According to data from the Inspector General of Registration (IGR) and Controller of Stamps, Maharashtra, Mumbai recorded registrations of over 14,145 properties in March, marking a 7.5% increase compared to the previous year. However, revenue collection through stamp duty charges saw a slight decline of 8.1% to INR 1,125 crore, primarily due to exceptionally high collections last year following tax deductions on capital gains from residential property sales.
“The Mumbai housing market has demonstrated exceptional resilience in March 2024. The consistent increase in property sale registrations underscores the city’s appeal to homebuyers,” stated Shishir Baijal, CMD, Knight Frank India. On a month-on-month basis, total registrations and stamp duty collections in March witnessed an 18% and 27% rise, respectively.
In a move to maintain stability, the government of Maharashtra has decided to keep the ready reckoner rates unchanged for the financial year 2024-25.
“The steady growth in the Indian economy has fueled homebuyers’ interest in the property market, especially in Mumbai. We have witnessed robust traction in sales and pricing across our projects in the city,” said Parth Mehta, CMD, Paradigm Realty.
Despite redevelopment projects accounting for only 6% of total transactions in March, optimism prevails in the Mumbai real estate market. Baijal anticipates this positive trend to persist, driven by projections of strong economic growth and a stable interest rate scenario.
In March 2024, Mumbai city saw the registration of 14,411 properties, contributing INR 1,143 Crores to the state government’s revenue. While registrations witnessed a 10% YoY increase, revenue from property registrations dipped by 7% YoY.
Residential units constituted 80% of the overall registered properties, showcasing the enduring confidence of homebuyers in Mumbai.
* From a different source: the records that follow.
I14 0.00010 0.00032 -0.00021
I15 -0.00289 0.00790 0.00294
I16 0.00044 -0.00023 0.00076
I17 0.00080 -0.00001 0.00058
I18 -0.00003 0.00127 -0.00032
I19 -0.00274 -0.00069 -0.00080
I20 0.00004 -0.00045 -0.00052
I21 -0.00151 -0.00114 0.00425
I22 0.02875 -0.05631 -0.01940
I23 -0.00004 0.00078 -0.00023
I24 -0.00091 -0.00005 0.00000

I22 moved by 0.00429 -0.01437 0.00001
Zn1 -0.00002 -0.00039 -0.00010
Zn2 0.01046 -0.02431 -0.02734
Zn3 -0.00012 0.00095 -0.00006
Zn4 -0.00023 0.00022 -0.00091
Zn5 -0.00053 0.00103 -0.00010
Zn6 -0.00044 0.00225 0.00000
Cu1 -0.00011 0.00104 -0.00035
Cu2 0.00975 -0.00312 0.01041
Cu3 -0.00056 0.00071 0.00027
Cu4 -0.00342 -0.00066 0.00105
Cu5 0.00069 0.00084 -0.00003
Cu6 -0.00028 -0.00007 -0.00028
Ag1 0.00016 -0.00011 0.00036
Ag2 -0.00023 0.00020 -0.00030
Ag3 0.00000 0.00021 0.00043
Ag4 0.00014 0.00200 0.00025
Ag5 0.00063 0.00025 -0.00098
Na1 -0.00015 0.00005 -0.00023
I1 0.00402 -0.00118 -0.00225
I2 0.00034 0.00162 -0.00019
I3 -0.00043 -0.00114 0.00043
I4 -0.00328 -0.00537 0.00099
I5 0.00019 -0.00065 0.00091
I6 0.00059 0.00015 -0.00034
I7 -0.00085 -0.00064 0.00071
I8 0.00128 -0.00020 -0.00015
I9 0.00238 -0.00556 0.00454
I10 0.00089 0.00045 0.00039
I11 -0.00134 -0.00264 -0.00243
I12 0.00076 -0.00208 -0.00109
I13 0.00418 -0.00600 0.00392
I14 -0.00008 -0.00001 -0.00011
I15 0.00038 -0.00846 -0.00332
I16 0.00071 -0.00063 -0.00177
I17 0.00085 -0.00040 0.00031
I18 0.00019 0.00108 -0.00036
I19 0.00034 -0.00024 0.00121
I20 0.00023 -0.00046 -0.00060
I21 0.00402 -0.00211 -0.00170
I22 -0.02861 0.05632 0.01780
I23 -0.00183 -0.00269 0.00113
I24 -0.00067 -0.00025 -0.00013

I22 moved by -0.00399 -0.00541 0.01341
Zn1 0.00219 0.00055 -0.00014
Zn2 -0.00752 0.01781 0.01866
Zn3 -0.00034 0.00056 0.00014
Zn4 -0.00005 0.00026 -0.00095
Zn5 -0.00056 0.00155 -0.00079
Zn6 -0.00042 0.00044 0.00003
Cu1 0.00016 0.00028 -0.00031
Cu2 0.01178 -0.00404 0.01358
Cu3 -0.00018 0.00021 0.00110
Cu4 -0.01616 -0.00416 0.00554
Cu5 0.00069 0.00074 0.00002
Cu6 -0.00091 -0.00025 -0.00019
Ag1 0.00064 -0.00008 0.00035
Ag2 0.00006 -0.00064 -0.00161
Ag3 -0.00075 0.00060 -0.00040
Ag4 0.00041 0.00136 -0.00067
Ag5 0.00081 0.00119 -0.00138
Na1 -0.00019 0.00068 -0.00050
I1 -0.00534 0.00019 0.00414
I2 -0.00054 0.00185 0.00087
I3 -0.00041 -0.00116 0.00072
I4 -0.00523 -0.00814 0.00160
I5 0.00007 -0.00060 0.00114
I6 0.00015 0.00067 0.00037
I7 -0.00098 -0.00090 0.00084
I8 -0.00090 -0.00093 -0.00049
I9 0.00294 -0.00582 0.00458
I10 0.00086 0.00044 0.00069
I11 0.00038 0.00168 0.00867
I12 0.00013 0.00074 -0.00080
I13 0.00430 -0.00488 0.00334
I14 -0.00001 0.00011 -0.00021
I15 -0.00132 -0.00058 -0.00007
I16 0.00196 0.00158 0.00466
I17 0.00079 -0.00016 0.00087
I18 0.00005 0.00102 -0.00046
I19 -0.00133 -0.00077 0.00057
I20 0.00018 -0.00061 -0.00045
I21 -0.00470 0.00021 0.00632
I22 0.02223 0.00237 -0.07063
I23 -0.00208 -0.00336 0.00129
I24 -0.00084 -0.00001 -0.00005

I22 moved by 0.00399 0.00541 -0.01341
Zn1 -0.00017 -0.00028 -0.00039
Zn2 0.00658 -0.01457 -0.01943
Zn3 -0.00035 -0.00010 0.00003
Zn4 0.00010 -0.00034 -0.00099
Zn5 -0.00112 0.00054 0.00096
Zn6 -0.00042 0.00190 0.00063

Central and Western suburbs dominated the registrations, accounting for over 73% of the total, driven by a plethora of new launches and excellent connectivity options.
The preference for purchasing within one’s micro-market remains strong, with 86% of consumers in Western suburbs and 92% in Central suburbs opting to buy within their vicinity, emphasizing the importance of location familiarity and product suitability.